What you should do:
Use the eBook text on Canada under British rule to answer these:
(a) About how many pages does the eBook contain?
(b) In which city did the first parliament of the United Canadas open?
(c) What event in 1867 marked the end of the series of parliaments?

Text provided:

Canada under British Rule 1760-1900 eBook

This eBook from the Gutenberg Project consists of approximately 395 pages of information about Canada under British Rule 1760-1900.

Canada under British Rule 1760-1900 eBook

This eBook from the Gutenberg Project consists of approximately 395 pages of information about Canada under British Rule 1760-1900.

The first parliament of the United Canadas was opened on the 14th June, 1841, in the city of Kingston, by the governor-general, who had been created Baron Sydenham of Sydenham and of Toronto.  This session was the commencement of a series of parliaments which lasted until the confederation of all the provinces in 1867, and forcibly illustrated the capacity of the people of Canada to manage their internal affairs.  For the moment, I propose to refer exclusively to those political conditions which brought about responsible government, and the removal of grievances which had so long perplexed the imperial state and distracted the whole of British North America.

Provided material:

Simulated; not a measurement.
{"formula": "MgHg4S5", "space_group": "I-4m2", "property": "phonon spectrum", "method": {"name": "harmonic phonons by finite displacements in r²SCAN+rVV10", "program": "Our DFT code for the forces and phonopy 4.13 for the interpolation, with our own scripts for the force constants and sums", "known_error": "In our tests of r²SCAN, 11 of 136 crystals with a measured structure had an imaginary mode, and in 7 crystals whose lowest mode was at 20i to 73i cm⁻¹, VASP's lay within 9 cm⁻¹ of it."}, "notes": ["The LO–TO splitting is from Born charges and ε∞ found by perturbation theory in our DFT code with r²SCAN.", "The optical frequencies at Γ are without the shift of the longitudinal modes.", "The dispersion's lines are in the reciprocal axes of the conventional cell, and run from Γ up to the wave that doubles the primitive cell. A point with * is interpolated, which is least sure for the lowest branches, and can make a real mode imaginary. At ζ = 0 the longitudinal modes have their shift for that direction. On a superlattice under 10 Å across, a low mode with * can be off by half or more, as one was in our test of HfVGe. Here the interpolation may well make the lowest modes too soft.", "A negative frequency is an imaginary one.", "Wavevectors q are in the reciprocal axes of the conventional cell.", "The values leave out spin–orbit coupling."], "caution": "Some of these results are doubtful; see the notes after them.", "values": {"has_imaginary_modes": null, "highest_frequency_cm-1": 369, "optical_frequencies_at_gamma_cm-1": [14, 14, 20, 20, 24, 24, 61, 67, 67, 73, 97, 155, 182, 182, 210, 210, 215, 238, 238, 254, 254, 261, 275, 276, 348, 353, 353], "highest_longitudinal_frequency_at_gamma_cm-1": 368, "frequencies_at_zone_boundary_cm-1": {"q = (0, 0, 1)": [14, 14, 16, 16, 18, 18, 22, 22, 33, 40, 67, 67, 83, 94, 172, 180, 180, 212, 212, 237, 237, 251, 254, 254, 266, 269, 279, 353, 353, 369], "q = (1/2, 1/2, 0)": [15, 17, 19, 20, 23, 24, 29, 51, 53, 94, 96, 98, 125, 213, 213, 259, 264, 264, 264, 266, 267, 270, 272, 278, 278, 284, 285, 328, 328, 331], "q = (1/2, 0, 1/2)": [18, 18, 20, 21, 24, 26, 30, 41, 56, 77, 86, 88, 88, 162, 194, 217, 218, 220, 225, 234, 236, 252, 266, 281, 283, 290, 291, 334, 334, 351]}, "dispersion_cm-1": {"(ζ, 0, 0)": {"ζ = 0": [0, 0, 0, 14, 14, 20, 20, 24, 24, 61, 67, 72, 73, 97, 155, 182, 210, 211, 215, 226, 238, 250, 253, 254, 261, 275, 276, 348, 353, 363], "ζ = 1/2*": [18, 18, 20, 23, 24, 24, 31, 41, 56, 77, 86, 88, 89, 161, 194, 217, 218, 220, 225, 234, 235, 252, 266, 281, 283, 290, 291, 334, 334, 351], "ζ = 1": [14, 14, 16, 16, 18, 18, 22, 22, 33, 40, 67, 67, 83, 94, 172, 180, 180, 212, 212, 237, 237, 251, 254, 254, 266, 269, 279, 353, 353, 369]}, "(ζ, ζ, 0)": {"ζ = 0": [0, 0, 0, 14, 14, 20, 20, 24, 24, 61, 67, 72, 73, 97, 155, 182, 210, 211, 215, 226, 238, 250, 253, 254, 261, 275, 276, 348, 353, 363], "ζ = 1/4*": [-36, -17, 15, 33, 35, 37, 48, 49, 53, 76, 80, 88, 124, 158, 180, 226, 227, 232, 243, 246, 253, 256, 261, 264, 275, 276, 276, 314, 352, 355], "ζ = 1/2": [15, 17, 19, 20, 23, 24, 29, 51, 53, 94, 96, 98, 125, 213, 213, 259, 264, 264, 264, 266, 267, 270, 272, 278, 278, 284, 285, 328, 328, 331]}, "(0, 0, ζ)": {"ζ = 0": [0, 0, 0, 14, 14, 20, 20, 24, 24, 61, 67, 67, 73, 97, 171, 182, 182, 211, 211, 238, 238, 252, 253, 253, 261, 276, 276, 353, 353, 368], "ζ = 1/2*": [10, 10, 14, 14, 19, 20, 20, 23, 23, 52, 67, 67, 79, 96, 172, 181, 181, 211, 211, 237, 237, 252, 253, 253, 263, 272, 278, 353, 353, 369], "ζ = 1": [14, 14, 16, 16, 18, 18, 22, 22, 33, 40, 67, 67, 83, 94, 172, 180, 180, 212, 212, 237, 237, 251, 254, 254, 266, 269, 279, 353, 353, 369]}}, "density_of_states": {"bin_width_cm-1": 20, "percent_of_modes": [6, 13, 8, 3, 9, 1, 1, 1, 2, 3, 4, 9, 10, 12, 5, 1, 3, 5, 1], "percent_imaginary": 4.4}, "mean_frequency_cm-1": null, "zero_point_energy_meV_per_atom": null, "vibrational_entropy_J_per_K_mol_atoms": null, "isochoric_heat_capacity_J_per_K_mol_atoms": null}, "structure": {"cell": {"a": 4.144, "c": 29.047}, "sites": [["Mg", "2a", 0, 0, 0], ["Hg", "4e", 0, 0, 0.1988], ["Hg", "4e", 0, 0, 0.4037], ["S", "2c", 0, 0.5, 0.25], ["S", "4f", 0, 0.5, 0.0448], ["S", "4f", 0, 0.5, 0.6476]], "relaxed_in": "r²SCAN+rVV10", "starting_structure": "a calculated one, made by putting other elements into a structure from the Materials Project or the Crystallography Open Database and relaxing it with the learned potential PET-OMat"}, "ground_state": {"method": "r²SCAN+rVV10", "program": "our DFT code", "energy_above_hull_meV_per_atom": 50, "magnetic_order": "none"}, "notes_on_the_results": {"notes": ["The force constants are from frozen waves at 4 distinct wavevectors, on a superlattice that is at least 8 Å across. One 10.5 Å across wasn't run, since it might have passed our limits on one calculation's memory, time or number of runs. One further wave was calculated apart, and the interpolation doesn't use it.", "It isn't settled whether any mode is imaginary. Although no mode is imaginary at the wavevectors that were calculated, the interpolation makes 4.4% of the modes between them imaginary, down to 36i cm⁻¹. Calculated directly at q = (1/3, 1/3, 0), where it gave 34i, the lowest mode is 20 cm⁻¹. At its other dips, calculated directly, the lowest mode is 20 cm⁻¹ at q = (1/6, 1/6, 2/3).", "The zone's boundary is listed only where a wave doubles the cell. The softest mode there has 94% of its kinetic energy on Hg, and moves the atoms mostly perpendicular to c. Hg moves furthest.", "The sums over the modes don't count as values, since they need every mode to be real, which is in doubt. With every imaginary mode, which is 4.4% of all, taken as a real one of the same size, the sums over the zone give a mean frequency of 167 cm⁻¹, a zero-point energy of 31.1 meV per atom, and at 298 K an entropy of 41.4 and a heat capacity of 23.1 J/(K·mol of atoms). The lowest gap in the spectrum runs from 291 to 312 cm⁻¹.", "The remaining notes are on the crystal's structure and ground state.", "In r²SCAN+rVV10, a gap as narrow as this crystal's is often half the real one, or less."]}, "run_times": {"this_property": ["Our DFT code, r²SCAN+rVV10 single point, 2 runs (10 atoms): 21 s (200 k-points) and 36 s (240 k-points) on 4 vCPUs (AMD EPYC).", "Our DFT code, r²SCAN+rVV10 single point, 80 runs: from 14 s (10 atoms, 200 k-points) to 9.1 min (60 atoms, 40 k-points) on 16 vCPUs, summing to 94 min.", "Our DFT code, r²SCAN DFPT permittivity and Born charges with their ground state (10 atoms, 243 k-points, further k-points of its own for the field's response): 5 s on one H100 GPU.", "phonopy, phonon spectrum and thermal properties from given force constants (10 atoms): 3 s on 4 vCPUs (AMD EPYC).", "phonopy, phonon density of states from given force constants (10 atoms): 2 s on 4 vCPUs (AMD EPYC).", "phonopy, phonon dispersion from given force constants (10 atoms): 2 s on 4 vCPUs (AMD EPYC).", "Together these used 25 vCPU-hours and 5 s of an H100."]}}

Completed task:
(a) Approximately 395 pages
(b) Kingston
(c) The confederation of all the provinces